* Instructions for the task *
Every line of the data needs to be returned exactly.

* Data excerpt *
[Start of Attachment]

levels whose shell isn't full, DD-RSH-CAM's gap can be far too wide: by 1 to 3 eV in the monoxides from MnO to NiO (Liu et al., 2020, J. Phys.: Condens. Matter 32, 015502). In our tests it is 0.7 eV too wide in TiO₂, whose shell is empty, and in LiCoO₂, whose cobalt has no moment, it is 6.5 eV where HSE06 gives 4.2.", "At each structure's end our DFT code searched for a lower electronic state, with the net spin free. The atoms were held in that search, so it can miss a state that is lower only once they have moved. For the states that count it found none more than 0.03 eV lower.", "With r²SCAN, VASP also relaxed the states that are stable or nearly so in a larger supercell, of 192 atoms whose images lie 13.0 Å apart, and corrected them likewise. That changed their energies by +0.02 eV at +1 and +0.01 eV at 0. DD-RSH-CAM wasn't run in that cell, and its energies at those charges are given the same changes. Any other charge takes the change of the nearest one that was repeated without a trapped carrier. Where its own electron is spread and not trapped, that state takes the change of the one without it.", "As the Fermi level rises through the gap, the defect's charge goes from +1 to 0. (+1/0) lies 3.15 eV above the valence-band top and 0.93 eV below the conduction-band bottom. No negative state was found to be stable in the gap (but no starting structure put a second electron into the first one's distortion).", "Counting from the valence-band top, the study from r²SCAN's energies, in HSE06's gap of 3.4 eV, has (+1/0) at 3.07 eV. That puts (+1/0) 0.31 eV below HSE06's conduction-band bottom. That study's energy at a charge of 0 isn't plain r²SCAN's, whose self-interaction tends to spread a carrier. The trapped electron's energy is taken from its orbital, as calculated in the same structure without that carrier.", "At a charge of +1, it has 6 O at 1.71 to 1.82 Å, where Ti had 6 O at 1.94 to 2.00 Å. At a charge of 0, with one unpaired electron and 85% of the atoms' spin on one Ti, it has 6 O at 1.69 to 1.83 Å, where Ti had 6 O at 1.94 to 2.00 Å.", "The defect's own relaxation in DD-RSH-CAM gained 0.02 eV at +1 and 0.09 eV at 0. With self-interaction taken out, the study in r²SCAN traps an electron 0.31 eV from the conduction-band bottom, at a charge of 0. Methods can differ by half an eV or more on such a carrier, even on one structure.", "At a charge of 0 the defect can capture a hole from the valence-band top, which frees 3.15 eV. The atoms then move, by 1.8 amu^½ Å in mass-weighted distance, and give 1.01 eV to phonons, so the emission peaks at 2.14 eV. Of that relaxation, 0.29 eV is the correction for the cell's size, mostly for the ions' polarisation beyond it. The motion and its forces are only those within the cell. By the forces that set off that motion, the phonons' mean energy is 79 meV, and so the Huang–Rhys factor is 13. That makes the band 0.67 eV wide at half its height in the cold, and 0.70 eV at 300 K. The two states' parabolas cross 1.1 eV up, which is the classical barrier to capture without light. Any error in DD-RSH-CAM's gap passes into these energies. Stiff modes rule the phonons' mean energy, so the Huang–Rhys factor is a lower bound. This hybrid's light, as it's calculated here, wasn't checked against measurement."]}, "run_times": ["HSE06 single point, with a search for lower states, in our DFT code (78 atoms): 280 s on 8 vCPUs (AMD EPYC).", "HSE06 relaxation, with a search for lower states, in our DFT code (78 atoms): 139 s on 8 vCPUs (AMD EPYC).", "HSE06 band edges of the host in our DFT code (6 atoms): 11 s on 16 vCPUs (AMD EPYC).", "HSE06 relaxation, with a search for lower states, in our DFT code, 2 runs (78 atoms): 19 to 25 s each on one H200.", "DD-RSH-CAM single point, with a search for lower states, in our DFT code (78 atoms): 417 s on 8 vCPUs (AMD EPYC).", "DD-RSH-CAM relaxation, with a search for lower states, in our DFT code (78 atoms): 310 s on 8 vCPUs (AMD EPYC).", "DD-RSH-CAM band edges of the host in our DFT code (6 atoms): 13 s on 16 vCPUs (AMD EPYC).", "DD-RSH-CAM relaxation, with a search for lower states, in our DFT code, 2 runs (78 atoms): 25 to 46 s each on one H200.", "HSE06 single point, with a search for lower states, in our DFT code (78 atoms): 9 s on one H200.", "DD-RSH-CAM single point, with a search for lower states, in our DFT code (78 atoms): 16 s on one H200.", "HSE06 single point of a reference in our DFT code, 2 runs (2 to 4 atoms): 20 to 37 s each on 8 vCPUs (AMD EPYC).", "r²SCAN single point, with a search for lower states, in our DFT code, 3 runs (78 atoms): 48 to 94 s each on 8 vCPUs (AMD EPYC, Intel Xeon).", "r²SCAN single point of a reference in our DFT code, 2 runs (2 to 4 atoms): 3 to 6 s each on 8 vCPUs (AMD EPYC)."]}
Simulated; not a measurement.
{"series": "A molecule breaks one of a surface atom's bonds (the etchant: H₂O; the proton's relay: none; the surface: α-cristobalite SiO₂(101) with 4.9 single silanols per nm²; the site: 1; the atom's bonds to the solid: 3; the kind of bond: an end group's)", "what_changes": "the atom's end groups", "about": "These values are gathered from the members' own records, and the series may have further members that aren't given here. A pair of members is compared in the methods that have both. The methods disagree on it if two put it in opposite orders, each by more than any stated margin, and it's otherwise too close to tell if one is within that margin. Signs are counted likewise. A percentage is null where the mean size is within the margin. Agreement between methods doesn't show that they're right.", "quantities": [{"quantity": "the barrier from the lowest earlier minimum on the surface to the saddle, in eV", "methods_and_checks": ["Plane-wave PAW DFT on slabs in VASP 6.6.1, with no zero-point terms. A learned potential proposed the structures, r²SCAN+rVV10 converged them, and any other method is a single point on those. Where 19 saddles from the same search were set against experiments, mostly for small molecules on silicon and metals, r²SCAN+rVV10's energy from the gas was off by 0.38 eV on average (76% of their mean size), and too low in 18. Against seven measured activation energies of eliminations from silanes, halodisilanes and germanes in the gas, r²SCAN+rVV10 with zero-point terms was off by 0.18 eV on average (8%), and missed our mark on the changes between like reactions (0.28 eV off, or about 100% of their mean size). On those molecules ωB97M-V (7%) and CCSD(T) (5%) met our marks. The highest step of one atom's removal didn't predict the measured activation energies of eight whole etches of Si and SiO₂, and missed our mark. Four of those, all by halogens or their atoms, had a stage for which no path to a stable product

[End of Attachment]

* Output of the task *
levels whose shell isn't full, DD-RSH-CAM's gap can be far too wide: by 1 to 3 eV in the monoxides from MnO to NiO (Liu et al., 2020, J. Phys.: Condens. Matter 32, 015502). In our tests it is 0.7 eV too wide in TiO₂, whose shell is empty, and in LiCoO₂, whose cobalt has no moment, it is 6.5 eV where HSE06 gives 4.2.", "At each structure's end our DFT code searched for a lower electronic state, with the net spin free. The atoms were held in that search, so it can miss a state that is lower only once they have moved. For the states that count it found none more than 0.03 eV lower.", "With r²SCAN, VASP also relaxed the states that are stable or nearly so in a larger supercell, of 192 atoms whose images lie 13.0 Å apart, and corrected them likewise. That changed their energies by +0.02 eV at +1 and +0.01 eV at 0. DD-RSH-CAM wasn't run in that cell, and its energies at those charges are given the same changes. Any other charge takes the change of the nearest one that was repeated without a trapped carrier. Where its own electron is spread and not trapped, that state takes the change of the one without it.", "As the Fermi level rises through the gap, the defect's charge goes from +1 to 0. (+1/0) lies 3.15 eV above the valence-band top and 0.93 eV below the conduction-band bottom. No negative state was found to be stable in the gap (but no starting structure put a second electron into the first one's distortion).", "Counting from the valence-band top, the study from r²SCAN's energies, in HSE06's gap of 3.4 eV, has (+1/0) at 3.07 eV. That puts (+1/0) 0.31 eV below HSE06's conduction-band bottom. That study's energy at a charge of 0 isn't plain r²SCAN's, whose self-interaction tends to spread a carrier. The trapped electron's energy is taken from its orbital, as calculated in the same structure without that carrier.", "At a charge of +1, it has 6 O at 1.71 to 1.82 Å, where Ti had 6 O at 1.94 to 2.00 Å. At a charge of 0, with one unpaired electron and 85% of the atoms' spin on one Ti, it has 6 O at 1.69 to 1.83 Å, where Ti had 6 O at 1.94 to 2.00 Å.", "The defect's own relaxation in DD-RSH-CAM gained 0.02 eV at +1 and 0.09 eV at 0. With self-interaction taken out, the study in r²SCAN traps an electron 0.31 eV from the conduction-band bottom, at a charge of 0. Methods can differ by half an eV or more on such a carrier, even on one structure.", "At a charge of 0 the defect can capture a hole from the valence-band top, which frees 3.15 eV. The atoms then move, by 1.8 amu^½ Å in mass-weighted distance, and give 1.01 eV to phonons, so the emission peaks at 2.14 eV. Of that relaxation, 0.29 eV is the correction for the cell's size, mostly for the ions' polarisation beyond it. The motion and its forces are only those within the cell. By the forces that set off that motion, the phonons' mean energy is 79 meV, and so the Huang–Rhys factor is 13. That makes the band 0.67 eV wide at half its height in the cold, and 0.70 eV at 300 K. The two states' parabolas cross 1.1 eV up, which is the classical barrier to capture without light. Any error in DD-RSH-CAM's gap passes into these energies. Stiff modes rule the phonons' mean energy, so the Huang–Rhys factor is a lower bound. This hybrid's light, as it's calculated here, wasn't checked against measurement."]}, "run_times": ["HSE06 single point, with a search for lower states, in our DFT code (78 atoms): 280 s on 8 vCPUs (AMD EPYC).", "HSE06 relaxation, with a search for lower states, in our DFT code (78 atoms): 139 s on 8 vCPUs (AMD EPYC).", "HSE06 band edges of the host in our DFT code (6 atoms): 11 s on 16 vCPUs (AMD EPYC).", "HSE06 relaxation, with a search for lower states, in our DFT code, 2 runs (78 atoms): 19 to 25 s each on one H200.", "DD-RSH-CAM single point, with a search for lower states, in our DFT code (78 atoms): 417 s on 8 vCPUs (AMD EPYC).", "DD-RSH-CAM relaxation, with a search for lower states, in our DFT code (78 atoms): 310 s on 8 vCPUs (AMD EPYC).", "DD-RSH-CAM band edges of the host in our DFT code (6 atoms): 13 s on 16 vCPUs (AMD EPYC).", "DD-RSH-CAM relaxation, with a search for lower states, in our DFT code, 2 runs (78 atoms): 25 to 46 s each on one H200.", "HSE06 single point, with a search for lower states, in our DFT code (78 atoms): 9 s on one H200.", "DD-RSH-CAM single point, with a search for lower states, in our DFT code (78 atoms): 16 s on one H200.", "HSE06 single point of a reference in our DFT code, 2 runs (2 to 4 atoms): 20 to 37 s each on 8 vCPUs (AMD EPYC).", "r²SCAN single point, with a search for lower states, in our DFT code, 3 runs (78 atoms): 48 to 94 s each on 8 vCPUs (AMD EPYC, Intel Xeon).", "r²SCAN single point of a reference in our DFT code, 2 runs (2 to 4 atoms): 3 to 6 s each on 8 vCPUs (AMD EPYC)."]}
Simulated; not a measurement.
{"series": "A molecule breaks one of a surface atom's bonds (the etchant: H₂O; the proton's relay: none; the surface: α-cristobalite SiO₂(101) with 4.9 single silanols per nm²; the site: 1; the atom's bonds to the solid: 3; the kind of bond: an end group's)", "what_changes": "the atom's end groups", "about": "These values are gathered from the members' own records, and the series may have further members that aren't given here. A pair of members is compared in the methods that have both. The methods disagree on it if two put it in opposite orders, each by more than any stated margin, and it's otherwise too close to tell if one is within that margin. Signs are counted likewise. A percentage is null where the mean size is within the margin. Agreement between methods doesn't show that they're right.", "quantities": [{"quantity": "the barrier from the lowest earlier minimum on the surface to the saddle, in eV", "methods_and_checks": ["Plane-wave PAW DFT on slabs in VASP 6.6.1, with no zero-point terms. A learned potential proposed the structures, r²SCAN+rVV10 converged them, and any other method is a single point on those. Where 19 saddles from the same search were set against experiments, mostly for small molecules on silicon and metals, r²SCAN+rVV10's energy from the gas was off by 0.38 eV on average (76% of their mean size), and too low in 18. Against seven measured activation energies of eliminations from silanes, halodisilanes and germanes in the gas, r²SCAN+rVV10 with zero-point terms was off by 0.18 eV on average (8%), and missed our mark on the changes between like reactions (0.28 eV off, or about 100% of their mean size). On those molecules ωB97M-V (7%) and CCSD(T) (5%) met our marks. The highest step of one atom's removal didn't predict the measured activation energies of eight whole etches of Si and SiO₂, and missed our mark. Four of those, all by halogens or their atoms, had a stage for which no path to a stable product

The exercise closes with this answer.